## YOUR OBJECTIVE:
Lines with the word "mean" in them are the ones to copy from the records.

## RECORDS SHOWN:
Calculated properties

Calculations on CsNaCu<sub>2</sub>Se<sub>2</sub> (space group #164) with r2SCAN yield a magnetic moment per atom of 0.00 μB per atom.
Calculations on AgScSe<sub>2</sub> (space group #166) with r²SCAN+D4 yield a V/N of 21.7 A^3/atom.
Calculations on LiV<sub>2</sub>S<sub>4</sub> (space group #58) with r2SCAN yield a ΔE<sub>f</sub> of -1.23 eV per atom.
With r2SCAN, we obtain for Zr3Co (space group Cmcm) (no spin) a bulk modulus K of 101 GPa.
Calculations on alpha-RuP4 (space group P21/c) with PBE yield a bulk modulus K of 149 GPa.
With PBE, we obtain for CsYSe<sub>2</sub> (space group #194) a V/N of 32.9 A^3/atom.
With a test of r²SCAN's magnetic order (no splitting calculated), we obtain for LiRe<sub>2</sub>O<sub>6</sub> (space group #136) an average altermagnetic spin splitting (HSE06) of 0.000 eV.
With HSE06, we obtain for Li<sub>2</sub>Cu<sub>2</sub>Co<sub>5</sub>O<sub>10</sub> (space group #164) a bandgap calculated with the HSE06 hybrid functional of 0.00 eV.
Calculations on Cu<sub>3</sub>BI<sub>6</sub> (space group #5) (spin polarisation off) with HSE06+D3 yield a calculated energy gap of 2.52 eV.
When ScSe (Fm-3m) is measured, the volume is 20.09 Å³/atom (diffraction). Calculations on rock-salt ScSe (space group Fm-3m) with PBE yield a V/N of 20.5 A^3/atom.
With r²SCAN+U fit to orders, we obtain for CoFeF<sub>6</sub> (space group #10) (transition: Néel) a Curie-Weiss temperature from energy mapping of -834 K, a spin-wave bandwidth from exchange constants fitted to magnetic orderings of 108 meV and a magnon velocity v<sub>m</sub> by energy-mapping analysis of 30.6 km s⁻¹.
With r2SCAN, we obtain for LiMoN<sub>2</sub>F<sub>4</sub> (space group #82) a magnetic moment per atom of 0.00 μB per atom.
Compound & Space group & Method & CBM effective mass [m_e] \\
\hline
tetragonal RbTlSnI₄ & I4mm, no. 107 & r2SCAN+rVV10 & 0.21 \\
trigonal RbAgNpBr₆ & P-31c, no. 163 & r2SCAN+rVV10 & 19.00 \\
Zn2IBr3 & Pmm2 & r2SCAN+rVV10 & 0.30 \\
monoclinic Gd₂ZnO₄ & C2/m, no. 12 & r2SCAN meta-GGA & 0.56 \\
(HCl)2(SeCl4) & C2/c & r2SCAN+rVV10 & 6.50 \\
MoTeS & P63mc & r2SCAN+rVV10 & 0.62 \\
monoclinic Ag₂TiTe₃ & C2/m, no. 12 & r2SCAN+rVV10 & 1.30 \\
Sr(OH)2·H2O & Pmc21 & r2SCAN+rVV10 & 0.51 \\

Computed values

## [Hg(C$_3$H$_3$O$_4$)(OH)(H$_2$O)$_2$]⁰(aq), seesaw, singlet, ligand bound by 1 carboxyl O, protonated at carboxyl O; ligand, in any protonation state: malonate
B3LYP-D4/C-PCM with 12 explicit outer waters results
⟨r(Hg–O_carboxyl)⟩: 2.072 Å
mean Hg–OH bond distance: 2.033 Å
mean bond length ⟨Hg–O$_w$⟩: 2.724 Å
number of hydrogen bonds donated to outer-sphere water molecules: 5
hydrogen-bond number N$_{HB}$ (donor: outer waters, acceptor: solute): 5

{"formula": "S3Sn2", "sg": "P63/mmc, hexagonal", "xc": "vdW-DF-cx", "volume [Å³ per atom]": 23, "measured": "S3Sn2 (Pnma): volume 23.28 Å³/atom (diffraction)"}
{"formula": "HfN2Sc", "sg": "P4/nmm, tetragonal", "case": "spin-orbit: if heavy", "xc": "Eliashberg theory (on r2SCAN's linear response, with PBEsol's spin-orbit correction)", "coherence length without defects in r2SCAN, with any correction for spin-orbit coupling [nm]": 513, "spread of the superconducting gap over the Fermi surface in r2SCAN, with any correction for spin-orbit coupling [%]": 119, "product of λ and the phonons' mean square energy in r2SCAN, with any correction for spin-orbit coupling [meV²]": 954}
{"formula": "FKMoO2", "sg": "P3121, trigonal", "xc": "DFT (LDA)", "volume [Å³ per atom]": 12}
{"formula": "CaWN2", "sg": "P63/mmc", "xc": "DFT (r2SCAN)", "net moment [μB per atom]": 0.0}
{"formula": "Sc6SiS5", "sg": "C2/m", "xc": "DFT (r2SCAN)", "volume [Å³ per atom]": 18}
{"formula": "CuZn", "sg": "P213, cubic", "xc": "DFT (r2SCAN)", "shear modulus [GPa]": 7, "Young's modulus [GPa]": 20, "measured": "CuZn (Pm-3m): shear modulus 36.9 GPa (298 K, Hill average of single-crystal elastic constants, ultrasonic); CuZn (bcc): Young's modulus 98.067 GPa (polycrystal)"}
{"formula": "Ni2Ge3O8", "sg": "C2/m", "xc": "r2SCAN+U", "density [g/cm³]": 5.79, "energy above competing phases [meV/atom]": 78}
{"formula": "Li2BaBiF6", "sg": "Fm-3m", "xc": "DFT (r2SCAN)", "density [g/cm³]": 6.42, "energy above competing phases [meV/atom]": 235, "cohesive energy [eV/atom]": 4.29, "states at Fermi level [per eV per atom]": 0.11}
{"formula": "Al4FeV", "sg": "P4/mmm, tetragonal", "xc": "DFT (r2SCAN)", "shear modulus [GPa]": 90, "Young's modulus [GPa]": 214}
{"formula": "MoO3", "sg": "R3c, rhombohedral", "xc": "r2SCAN+U, an upper bound", "depth of the polar well [meV per atom]": 86.6, "barrier to reversing the polarisation [meV per atom]": 86.6}
{"formula": "TiO2-II", "sg": "Pbcn", "case": "carriers: both", "xc": "PBEsol, with the gap widened to HSE06's", "electronic permittivity with the gap widened to HSE06's": 6.0, "static permittivity with the gap widened to HSE06's": 69.0}
{"formula": "C2NNbTi2", "sg": "Immm, orthorhombic", "case": "spin-orbit: if heavy", "xc": "isotropic Eliashberg theory in r2SCAN", "superconducting temperature by isotropic Eliashberg theory in r2SCAN, with any correction for spin-orbit coupling [K]": 2.9}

## RESPONSE:
mean Hg–OH bond distance: 2.033 Å
mean bond length ⟨Hg–O$_w$⟩: 2.724 Å
{"formula": "HfN2Sc", "sg": "P4/nmm, tetragonal", "case": "spin-orbit: if heavy", "xc": "Eliashberg theory (on r2SCAN's linear response, with PBEsol's spin-orbit correction)", "coherence length without defects in r2SCAN, with any correction for spin-orbit coupling [nm]": 513, "spread of the superconducting gap over the Fermi surface in r2SCAN, with any correction for spin-orbit coupling [%]": 119, "product of λ and the phonons' mean square energy in r2SCAN, with any correction for spin-orbit coupling [meV²]": 954}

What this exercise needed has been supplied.